A Guest Post by Jeff Guyer.

Chimping“Chimping.” We’ve all done it at one time or another. For the few of you who aren’t familiar with the term, let’s just say it has absolutely nothing whatsoever to do with family day at the zoo. In the photographer’s lexicon, “chimping” is the act of checking every image on the back of the camera immediately after every capture. Click…check…click…check. You get the idea.

More mysterious than the chimping itself, however, is the question of why? Does everything really change that much from frame-to-frame? Is it really worth missing a potentially great image because you’re constantly checking the shots you already have? If you nailed it on DSC_7427, do you really still need to check DSC_7428? Photographers who don’t chimp will often chastise those that do, chalking it all up to a lack of talent or experience.


There are plenty of extremely talented, highly experienced (and very successful) photographers in the world who can’t help but be drawn to the warm glow of their LCD after every shot. As someone who not only works as a full-time photographer, but also teaches photography, for me it all comes down to confidence.

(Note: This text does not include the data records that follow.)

Relaxed structures from a DFT study of CH4 adsorbed on β-Si3N4(0001) with 6.0 OH and 6.0 NH per nm²

They can include metastable forms and reference structures, such as a clean host or a free molecule. Learned potentials proposed many of the starting structures, and made any amorphous part.

A slab (CH40N60O9Si45), relaxed in r2SCAN+rVV10 with the first 60 atoms held:
155
Lattice="13.1581 0 0 -6.5791 11.3953 0 0 0 25" pbc="T T F"
H 10.907 0.976 5
H 6.859 1.361 5
H 1.971 1.461 5
H 4.328 4.775 5
H 0.28 5.159 5
H 8.55 5.26 5
H -2.251 8.573 5
H 6.859 8.957 5
H 1.971 9.058 5
H 4.546 1.866 5.36
H -0.657 2.727 5.36
H 9.268 3.005 5.359
H -2.033 5.664 5.36
H 5.922 6.525 5.36
H 2.689 6.803 5.359
H 4.546 9.463 5.36
H -0.657 10.323 5.36
H -3.89 10.602 5.359
N 8.772 0 6.197
Si 10.487 0.212 6.197
Si 7.731 1.379 6.197
Si 1.52 2.207 6.197
N -0.203 2.392 6.197
N 4.609 2.426 6.197
N 8.752 2.779 6.197
N 2.193 3.798 6.197
Si 3.908 4.011 6.197
Si 1.152 5.177 6.197
Si 8.099 6.006 6.197
N -1.97 6.225 6.197
N 6.376 6.191 6.197
N 2.173 6.577 6.197
N -4.386 7.597 6.197
Si -2.672 7.809 6.197
Si 7.731 8.975 6.197
Si 1.52 9.804 6.197
N -0.203 9.989 6.197
N 4.609 10.023 6.197
N -4.406 10.375 6.197
N 4.386 0 7.649
N 10.985 1.02 7.649
N 1.97 1.372 7.649
N 6.782 1.406 7.649
Si 5.059 1.591 7.649
Si -1.152 2.42 7.649
Si 9.251 3.586 7.649
N -2.193 3.799 7.649
N 4.406 4.818 7.649
N 0.203 5.205 7.649
N 8.549 5.171 7.649
Si -1.52 5.389 7.649
Si 5.427 6.218 7.649
Si 2.672 7.384 7.649
N 4.386 7.597 7.649
N -2.173 8.617 7.649
N 1.97 8.969 7.649
N 6.782 9.003 7.649
Si 5.059 9.188 7.649
Si -1.152 10.017 7.649
Si -3.908 11.183 7.649
N 8.772 0 9.12
Si 10.492 0.199 9.099
Si 7.74 1.391 9.099
Si 1.504 2.209 9.099
N -0.222 2.398 9.101
N 4.613 2.408 9.1
N 8.766 2.792 9.101
N 2.192 3.798 9.12
Si 3.913 3.996 9.098
Si 1.16 5.189 9.099
Si 8.084 6.008 9.099
N -1.966 6.206 9.101
N 6.359 6.196 9.099
N 2.186 6.589 9.099
N -4.386 7.597 9.12
Si -2.665 7.795 9.099
Si 7.74 8.988 9.098
Si 1.504 9.807 9.098
N -0.221 9.995 9.1
N 4.613 10.006 9.099
N -4.392 10.388 9.1
N 1.943 1.376 10.55
N 6.799 1.428 10.55
N 4.417 4.792 10.548
N -2.163 8.591 10.55
N 1.942 8.972 10.548
N 6.799 9.026 10.548
N 10.995 0.994 10.551
Si 5.079 1.587 10.564
Si -1.165 2.405 10.567
Si 9.244 3.605 10.567
N 0.221 5.227 10.551
N 8.521 5.175 10.551
Si -1.5 5.386 10.567
Si 5.413 6.204 10.562
Si 2.666 7.404 10.562
Si 5.079 9.183 10.562
Si -1.165 10.002 10.564
Si -3.914 11.202 10.564
N 4.386 0 10.664
N -2.193 3.799 10.668
N 4.386 7.597 10.658
Si 10.469 0.217 12.016
Si 7.731 1.358 12.017
Si 1.538 2.218 12.017
N -0.166 2.417 11.972
N 4.57 2.445 11.971
N 8.755 2.733 11.972
Si 3.892 4.021 12.016
Si 1.156 5.16 12.016
Si 8.112 6.018 12.016
N -2.01 6.245 11.972
N 6.409 6.221 11.967
N 2.183 6.533 11.967
Si -2.69 7.819 12.017
Si 7.73 8.957 12.016
Si 1.536 9.812 12.016
N -0.168 10.013 11.971
N 4.566 10.037 11.967
N -4.403 10.332 11.971
N 2.195 3.799 12.141
N -4.388 7.599 12.141
N 2.192 11.393 12.141
H 4.107 1.825 12.635
H 9.517 2.651 12.645
H -0.475 3.118 12.645
H -2.462 5.626 12.645
H 2.951 6.444 12.632
H 6.102 6.931 12.632
H 4.105 9.416 12.632
H -3.634 10.241 12.635
H -0.473 10.724 12.635
H 1.87 0.444 13.258
O 10.921 1.071 13.328
O 6.753 1.315 13.322
O 2.064 1.392 13.322
H 11.835 1.39 13.273
H 6.028 1.957 13.258
H 8.444 4.249 13.273
O 4.346 4.89 13.32
O 0.19 5.124 13.328
H 5.263 5.199 13.253
O 8.625 5.2 13.328
H -0.542 5.756 13.273
H 1.87 8.036 13.253
O -2.238 8.688 13.322
O 6.75 8.915 13.32
H -1.32 8.994 13.257
O 2.062 8.985 13.32
H 6.024 9.556 13.253
H -2.192 3.797 13.992
C -2.193 3.8 15.082
H 10.107 3.233 15.437
H -1.273 3.342 15.438
H -2.256 4.828 15.433

A slab (CH40N60O9Si45), relaxed in r2SCAN+rVV10 with the first 60 atoms held:
155
Lattice="13.1581 0 0 -6.5791 11.3953 0 0 0 25" pbc="T T F"
H 10.907 0.976 5
H 6.859 1.361 5
H 1.971 1.461 5
H 4.328 4.775 5
H 0.28 5.159 5
H 8.55 5.26 5
H -2.251 8.573 5
H 6.859 8.957 5
H 1.971 9.058 5
H 4.546 1.866 5.36
H -0.657 2.727 5.36
H 9.268 3.005 5.359
H -2.033 5.664 5.36
H 5.922 6.525 5.36
H 2.689 6.803 5.359
H 4.546 9.463 5.36
H -0.657 10.323 5.36
H -3.89 10.602 5.359
N 8.772 0 6.197
Si 10.487 0.212 6.197
Si 7.731 1.379 6.197
Si 1.52 2.207 6.197
N -0.203 2.392 6.197
N 4.609 2.426 6.197
N 8.752 2.779 6.197
N 2.193 3.798 6.197
Si 3.908 4.011 6.197
Si 1.152 5.177 6.197
Si 8.099 6.006 6.197
N -1.97 6.225 6.197
N 6.376 6.191 6.197
N 2.173 6.577 6.197
N -4.386 7.597 6.197
Si -2.672 7.809 6.197
Si 7.731 8.975 6.197
Si 1.52 9.804 6.197
N -0.203 9.989 6.197
N 4.609 10.023 6.197
N -4.406 10.375 6.197
N 4.386 0 7.649
N 10.985 1.02 7.649
N 1.97 1.372 7.649
N 6.782 1.406 7.649
Si 5.059 1.591 7.649
Si -1.152 2.42 7.649
Si 9.251 3.586 7.649
N -2.193 3.799 7.649
N 4.406 4.818 7.649
N 0.203 5.205 7.649
N 8.549 5.171 7.649
Si -1.52 5.389 7.649
Si 5.427 6.218 7.649
Si 2.672 7.384 7.649
N 4.386 7.597 7.649
N -2.173 8.617 7.649
N 1.97 8.969 7.649
N 6.782 9.003 7.649
Si 5.059 9.188 7.649
Si -1.152 10.017 7.649
Si -3.908 11.183 7.649
N 8.772 0 9.119
Si 10.493 0.198 9.098
Si 7.74 1.391 9.098
Si 1.504 2.21 9.098
N -0.221 2.398 9.1
N 4.613 2.409 9.099
N 8.766 2.791 9.1
N 2.193 3.799 9.119
Si 3.913 3.997 9.099
Si 1.161 5.19 9.098
Si 8.083 6.008 9.098
N -1.966 6.207 9.1
N 6.357 6.196 9.101
N 2.187 6.59 9.101
N -4.387 7.597 9.119
Si -2.666 7.795 9.098
Si 7.739 8.987 9.098
Si 1.505 9.806 9.098
N -0.22 9.994 9.099
N 4.614 10.005 9.101
N -4.393 10.388 9.099
N 10.995 0.995 10.549
N 1.942 1.375 10.548
N 6.799 1.429 10.548
N 0.22 5.226 10.549
N 8.522 5.175 10.549
N -2.162 8.591 10.548
Si 5.079 1.586 10.561
Si -1.165 2.405 10.564
Si 9.244 3.605 10.564
N 4.416 4.792 10.551
Si -1.5 5.386 10.564
Si 5.415 6.203 10.567
Si 2.664 7.403 10.567
N 1.942 8.973 10.551
N 6.8 9.026 10.551
Si 5.079 9.185 10.566
Si -1.166 10.002 10.561
Si -3.913 11.202 10.561
N 4.386 0 10.658
N -2.193 3.799 10.664
N 4.386 7.597 10.667
Si 10.468 0.223 12.017
Si 7.73 1.361 12.016
Si 1.536 2.216 12.016
N -0.168 2.417 11.97
N 4.566 2.44 11.966
N 8.756 2.735 11.97
Si 3.89 4.016 12.016
Si 1.152 5.156 12.017
Si 8.116 6.017 12.017
N -2.009 6.243 11.97
N 6.413 6.216 11.972
N 2.177 6.532 11.972
Si -2.687 7.819 12.016
Si 7.735 8.958 12.016
Si 1.532 9.817 12.016
N -0.17 10.02 11.967
N 4.568 10.043 11.971
N -4.396 10.331 11.967
N 8.771 0.002 12.14
N 2.192 3.796 12.14
N -4.384 7.597 12.14
H 4.104 1.819 12.631
H 9.524 2.644 12.634
H -0.473 3.128 12.634
H -2.473 5.623 12.634
H 2.939 6.448 12.644
H 6.105 6.92 12.643
H 4.114 9.425 12.643
H -3.627 10.242 12.631
H -0.477 10.73 12.631
H 1.869 0.439 13.253
O 10.921 1.092 13.322
O 6.75 1.319 13.32
O 2.061 1.388 13.32
H 11.84 1.397 13.256
H 6.024 1.96 13.253
H 8.448 4.242 13.256
O 4.342 4.87 13.328
O 0.173 5.114 13.322
H 5.256 5.189 13.273
O 8.643 5.19 13.321
H -0.551 5.756 13.256
H 1.864 8.047 13.272
O -2.232 8.688 13.32
O 6.77 8.923 13.328
H -1.315 8.996 13.253
O 2.045 8.998 13.328
H 6.037 9.555 13.273
H 4.388 7.597 13.988
C 4.39 7.601 15.077
H 3.534 7.034 15.436
H 5.311 7.146 15.433
H 4.326 8.629 15.428

A slab (CH40N60O9Si45), relaxed in r2SCAN+rVV10 with the first 60 atoms held:
155
Lattice="13.1581 0 0 -6.5791 11.3953 0 0 0 25" pbc="T T F"
H 10.907 0.976 5
H 6.859 1.361 5
H 1.971 1.461 5
H 4.328 4.775 5
H 0.28 5.159 5
H 8.55 5.26 5
H -2.251 8.573 5
H 6.859 8.957 5
H 1.971 9.058 5
H 4.546 1.866 5.36
H -0.657 2.727 5.36
H 9.268 3.005 5.359
H -2.033 5.664 5.36
H 5.922 6.525 5.36
H 2.689 6.803 5.359
H 4.546 9.463 5.36
H -0.657 10.323 5.36
H -3.89 10.602 5.359
N 8.772 0 6.197
Si 10.487 0.212 6.197
Si 7.731 1.379 6.197
Si 1.52 2.207 6.197
N -0.203 2.392 6.197
N 4.609 2.426 6.197
N 8.752 2.779 6.197
N 2.193 3.798 6.197
Si 3.908 4.011 6.197
Si 1.152 5.177 6.197
Si 8.099 6.006 6.197
N -1.97 6.225 6.197
N 6.376 6.191 6.197
N 2.173 6.577 6.197
N -4.386 7.597 6.197
Si -2.672 7.809 6.197
Si 7.731 8.975 6.197
Si 1.52 9.804 6.197
N -0.203 9.989 6.197
N 4.609 10.023 6.197
N -4.406 10.375 6.197
N 4.386 0 7.649
N 10.985 1.02 7.649
N 1.97 1.372 7.649
N 6.782 1.406 7.649
Si 5.059 1.591 7.649
Si -1.152 2.42 7.649
Si 9.251 3.586 7.649
N -2.193 3.799 7.649
N 4.406 4.818 7.649
N 0.203 5.205 7.649
N 8.549 5.171 7.649
Si -1.52 5.389 7.649
Si 5.427 6.218 7.649
Si 2.672 7.384 7.649
N 4.386 7.597 7.649
N -2.173 8.617 7.649
N 1.97 8.969 7.649
N 6.782 9.003 7.649
Si 5.059 9.188 7.649
Si -1.152 10.017 7.649
Si -3.908 11.183 7.649
N 8.772 0 9.119
Si 10.492 0.199 9.098
Si 7.74 1.391 9.098
Si 1.504 2.209 9.098
N -0.222 2.397 9.101
N 4.613 2.408 9.1
N 8.766 2.792 9.101
N 2.193 3.798 9.119
Si 3.913 3.996 9.098
Si 1.161 5.189 9.098
Si 8.084 6.008 9.098
N -1.966 6.207 9.1
N 6.358 6.195 9.099
N 2.187 6.589 9.099
N -4.386 7.597 9.119
Si -2.666 7.795 9.098
Si 7.74 8.988 9.098
Si 1.504 9.806 9.098
N -0.221 9.994 9.1
N 4.613 10.006 9.099
N -4.393 10.389 9.1
N 10.995 0.994 10.549
N 6.8 1.429 10.55
N 4.416 4.793 10.549
N 0.22 5.227 10.55
N 8.521 5.175 10.55
N -2.163 8.591 10.55
N 1.942 8.972 10.548
N 6.799 9.025 10.549
N 1.941 1.376 10.55
Si 5.079 1.587 10.564
Si -1.165 2.405 10.565
Si 9.244 3.605 10.565
Si -1.5 5.386 10.565
Si 5.414 6.203 10.562
Si 2.666 7.404 10.562
Si 5.079 9.184 10.562
Si -1.165 10.002 10.564
Si -3.915 11.202 10.565
N 4.386 0 10.664
N -2.193 3.799 10.664
N 4.386 7.597 10.66
Si 10.469 0.22 12.015
Si 7.732 1.359 12.017
Si 1.535 2.219 12.017
N -0.168 2.419 11.971
N 4.569 2.445 11.97
N 8.757 2.734 11.971
Si 3.891 4.021 12.016
Si 1.154 5.159 12.015
Si 8.113 6.017 12.015
N -2.011 6.244 11.97
N 6.41 6.219 11.968
N 2.181 6.533 11.967
Si -2.689 7.819 12.017
Si 7.73 8.956 12.016
Si 1.536 9.813 12.016
N -0.167 10.014 11.97
N 4.567 10.039 11.968
N -4.402 10.331 11.97
N 2.194 3.799 12.14
N -4.387 7.597 12.141
N 2.192 11.394 12.139
H 4.107 1.825 12.635
H 9.522 2.65 12.641
H -0.48 3.123 12.64
H -2.467 5.621 12.637
H 2.949 6.443 12.633
H 6.104 6.929 12.633
H 4.105 9.419 12.632
H -3.635 10.242 12.636
H -0.473 10.724 12.635
H 1.866 0.445 13.259
O 10.916 1.08 13.325
O 6.753 1.315 13.322
O 2.061 1.393 13.322
H 11.831 1.397 13.276
H 6.029 1.959 13.258
H 8.439 4.243 13.262
O 4.344 4.89 13.32
O 0.185 5.12 13.325
H 5.262 5.196 13.256
O 8.631 5.192 13.323
H -0.546 5.755 13.273
H 1.869 8.038 13.256
O -2.237 8.688 13.322
O 6.75 8.914 13.32
H -1.318 8.993 13.258
O 2.063 8.986 13.32
H 6.026 9.556 13.255
H 10.596 4.303 14.747
H -1.025 3.502 15.166
H 10.583 2.684 15.486
C -2.064 3.644 15.457
H -2.097 4.108 16.441

A slab (CH40N60O9Si45), relaxed in r2SCAN+rVV10 with the first 60 atoms held:
155
Lattice="13.1581 0 0 -6.5791 11.3953 0 0 0 25" pbc="T T F"
H 10.907 0.976 5
H 6.859 1.361 5
H 1.971 1.461 5
H 4.328 4.775 5
H 0.28 5.159 5
H 8.55 5.26 5
H -2.251 8.573 5
H 6.859 8.957 5
H 1.971 9.058 5
H 4.546 1.866 5.36
H -0.657 2.727 5.36
H 9.268 3.005 5.359
H -2.033 5.664 5.36
H 5.922 6.525 5.36
H 2.689 6.803 5.359
H 4.546 9.463 5.36
H -0.657 10.323 5.36
H -3.89 10.602 5.359
N 8.772 0 6.197
Si 10.487 0.212 6.197
Si 7.731 1.379 6.197
Si 1.52 2.207 6.197
N -0.203 2.392 6.197
N 4.609 2.426 6.197
N 8.752 2.779 6.197
N 2.193 3.798 6.197
Si 3.908 4.011 6.197
Si 1.152 5.177 6.197
Si 8.099 6.006 6.197
N -1.97 6.225 6.197
N 6.376 6.191 6.197
N 2.173 6.577 6.197
N -4.386 7.597 6.197
Si -2.672 7.809 6.197
Si 7.731 8.975 6.197
Si 1.52 9.804 6.197
N -0.203 9.989 6.197
N 4.609 10.023 6.197
N -4.406 10.375 6.197
N 4.386 0 7.649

Regardless of whether we choose to admit it, at one time or another each and every one of us loses confidence. And that, my friends, is where the whole thing starts.

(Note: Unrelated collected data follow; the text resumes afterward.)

Relaxed structures: AuCu3

One point defect at a time was put into AuCu3: Au-on-Cu antisite (next to 12 Cu); Au vacancy. The perfect cell has 36 atoms. Its lattice was held, and the atoms relaxed.

A neutral Au-on-Cu antisite (next to 12 Cu) in AuCu3 (P-6m2), 36-atom cell, relaxed in PBEsol (Quantum ESPRESSO):
{"group": "P-6m2", "cell": {"a": 8.043, "c": 8.414}, "sites": [["Au", "1a", 0, 0, 0], ["Au", "1b", 0, 0, 0.5], ["Au", "1d", "1/3", "2/3", 0.5], ["Au", "1f", "2/3", "1/3", 0.5], ["Au", "6m", 0.3338, 0.0004, 0.5], ["Cu", "1c", "1/3", "2/3", 0], ["Cu", "1e", "2/3", "1/3", 0], ["Cu", "6l", 0.3392, 0.0003, 0], ["Cu", "6n", 0.1121, 0.556, 0.2334], ["Cu", "6n", 0.1167, 0.2334, 0.2368], ["Cu", "6n", 0.4453, 0.2227, 0.2324]]}

A neutral Au vacancy in AuCu3 (P-6m2), 36-atom cell, relaxed in PBEsol (Quantum ESPRESSO):
{"group": "P-6m2", "cell": {"a": 8.043, "c": 8.414}, "sites": [["Au", "1d", "1/3", "2/3", 0.5], ["Au", "1f", "2/3", "1/3", 0.5], ["Au", "6m", 0.3241, 0, 0.5], ["Cu", "1a", 0, 0, 0], ["Cu", "1c", "1/3", "2/3", 0], ["Cu", "1e", "2/3", "1/3", 0], ["Cu", "6l", 0.001, 0.3339, 0], ["Cu", "6n", 0.1098, 0.2196, 0.2351], ["Cu", "6n", 0.1102, 0.5551, 0.2345], ["Cu", "6n", 0.4422, 0.2211, 0.2333]]}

The digital era truly revolutionized photography. While most of the advancements were positive, I think the instant gratification that the LCD provides also created a stumbling block. In the days of film, you either got it right or you didn’t. If you were smart you bracketed your shots, and if you knew your way around a darkroom you could make certain fixes, but when all was said and done, you either got it right or you didn’t. Digital, however, changed that– allowing us to cast away our light meters, dive right in, and check our work as we go. A good thing, right? Not entirely, because new-found convenience has also, to an extent, eroded our confidence. One photographer went so far as to tell me recently that LCD actually stands for “Lowers Confidence Dramatically.”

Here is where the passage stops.